Edit: As a point of illustration that I'm not overstating the issue, my city actually has a thriving e/bike rental market for 5-6 months/year and for the other part of the year, the rentals literally disappear and you can't find a single one until part way through spring season.



Aside from the triviality that the cities with highest rates of cycle commuting all have snowy winters (Denmark, Sweden, Norway), a city where people regularly commute in -45C will really not matter if people are walk+transit or cycling. -45C is not normal.


If you're riding at any decent speed, say 20 mph (32kph), think about the additional windchill that adds: -30C becomes ~-46C, if you're blessed enough to not have existing cross or head winds.

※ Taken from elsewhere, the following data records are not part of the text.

Calculated properties

| compound | symmetry | functional | mean distance from Lu to its 6 nearest neighbours [Å] |
|---|---|---|---|
| triclinic ScLu3Gd4O12 | #2 | DFT-PBE | 2.222 |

compound  space group  method  net moment [μB/atom]
CaZrMoO₆  P2₁2₁2, #18  GGA-PBE  0.00
Rb3ZnH5  I4/mcm  r2SCAN meta-GGA  0.00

formula & space group & functional & V/N [A^3/atom] \\
\hline
Mo2WC3 & P-6m2 & LDA & 10.0 \\
Al4As3P & P-43m & PET-MAD-S 1.6 (machine-learned potential) & 22.3 \\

NbYON2 (#26) by r2SCAN with spin–orbit coupling => valence spin splitting 0.00 meV, conduction spin splitting 40 meV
Calculated properties

HSE06 predicts that InAgI₂ [I4/mcm, No. 140] has a calculated minimum vertical gap between the valence and conduction bands of 1.09 eV. r2SCAN gives CsGdPt6Be2 [P6/mmm] a ΔH_f of -0.69 eV atom⁻¹.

Formula & Space group & Functional & Remark & Total magnetic moment per atom [Bohr magnetons per atom] \\
\hline
tetragonal LaZnPO & No. 129 & r2SCAN+rVV10 & - & 0.00 \\
rhombohedral Ca2AsSe & No. 166 & r2SCAN & the magnetic order is undecided & 0.09 \\
rhombohedral NaSbSe2 & No. 166 & r2SCAN & - & 0.00 \\
triclinic Mg2Zn5Al2O14H14Br4Cl2F4 & No. 2 & r2SCAN+rVV10 & - & 0.00 \\
BaRu2Ge2 & I4/mmm & PBEsol & - & 0.00 \\
hexagonal LiAgSe & No. 194 & r2SCAN+D4 & - & 0.00 \\
orthorhombic Sc3ZnAl7Ge & No. 47 & r2SCAN & - & 0.00 \\
trigonal Li2Zr7S9 & No. 162 & r2SCAN & - & 0.00 \\
tetragonal Sc2CF & No. 123 & r2SCAN & - & 0.00 \\
orthorhombic CsNd2Br7 & No. 36 & r2SCAN & 4f moments left out & 0.00 \\
orthorhombic MgB2C & No. 63 & r2SCAN & - & 0.00 \\
monoclinic SrNb2Si4O14 & No. 7 & r2SCAN & - & 0.00 \\
orthorhombic NaCa2Br5 & No. 63 & HSE06 & - & 0.00 \\
tetragonal PtAu2Al6 & No. 139 & r2SCAN & - & 0.00 \\
tetragonal ZnBeS2 & No. 115 & r2SCAN & - & 0.00 \\
anti-post-perovskite V3PN & - & PBEsol & - & 0.00 \\
triclinic Ba6Sr3Pb3Cu6Sn6Sb2S32 & No. 1 & HSE06 & - & 0.00 \\
orthorhombic Na2W2O7 & No. 46 & r2SCAN & - & 0.00 \\
Tl2CaS2 & R-3m & r2SCAN+rVV10 & - & 0.00 \\
ZrTaAsS & P3m1 & r2SCAN+rVV10 & - & 0.00 \\
Mg2BN2Cl & P-6m2 & HSE06 & - & 0.00 \\
cubic Hf3TaN4 & No. 221 & r2SCAN & - & 0.00 \\
rhombohedral Mn2GaCr3Se8 & No. 166 & r2SCAN & - & 0.00 \\
tetragonal BaMoO3 & No. 123 & r2SCAN+U & - & 0.00 \\
tetragonal BeAl2C2 & No. 115 & r2SCAN & - & 0.00 \\
monoclinic Cs3KHf2O6 & No. 11 & r2SCAN & - & 0.00 \\
orthorhombic K5Cu3O4 & No. 36 & r2SCAN+U & - & 0.00 \\
orthorhombic BeGaAsTe & No. 33 & r2SCAN+rVV10 & - & 0.00 \\
tetragonal NiSc4N3 & No. 99 & LDA & - & 0.00 \\
hexagonal AlBO3 & No. 182 & r2SCAN & - & 0.00 \\
monoclinic TlBaLaSc2S6 & No. 9 & r2SCAN & - & 0.00 \\
BiInSnGeTe6 & R3 & r2SCAN+rVV10 & - & 0.00 \\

Base -30C temp is pretty normal here during the winter (3+ weeks worth before winter even started this year). Granted, in my city at least, we would have to do a much better job clearing/sanding your proposed bike roads than we do our regular roads to maintain that speed on a bike with any sort of safety. In any case, it's a helluva lot easier/more comfortable and less risky to bundle up and trundle to the train/bus station, than to risk additional frostbite from that windchill or wipeouts due to reduced stability of bikes on ice for any significant time. Again, assuming you could convince everyone else who has money for a car to abandon their cars and convert enough roads to dedicated bikeways, and build the infrastructure to safely store a bunch of $3,000-$7,000 ebikes.

Beyond all that, ebikes don't solve a lot of problems if you have a family of any significant size. If I have to buy, maintain, and secure 5 ebikes (and get my kids good with and prepped for riding in the cold and snow), public transit or even a car start looking much, much better.

I realize that most people don't live as far north as I do, but there are many millions who do and my whole point was that it's not eye rollingly obvious that ebikes are the immediate solution for everyone.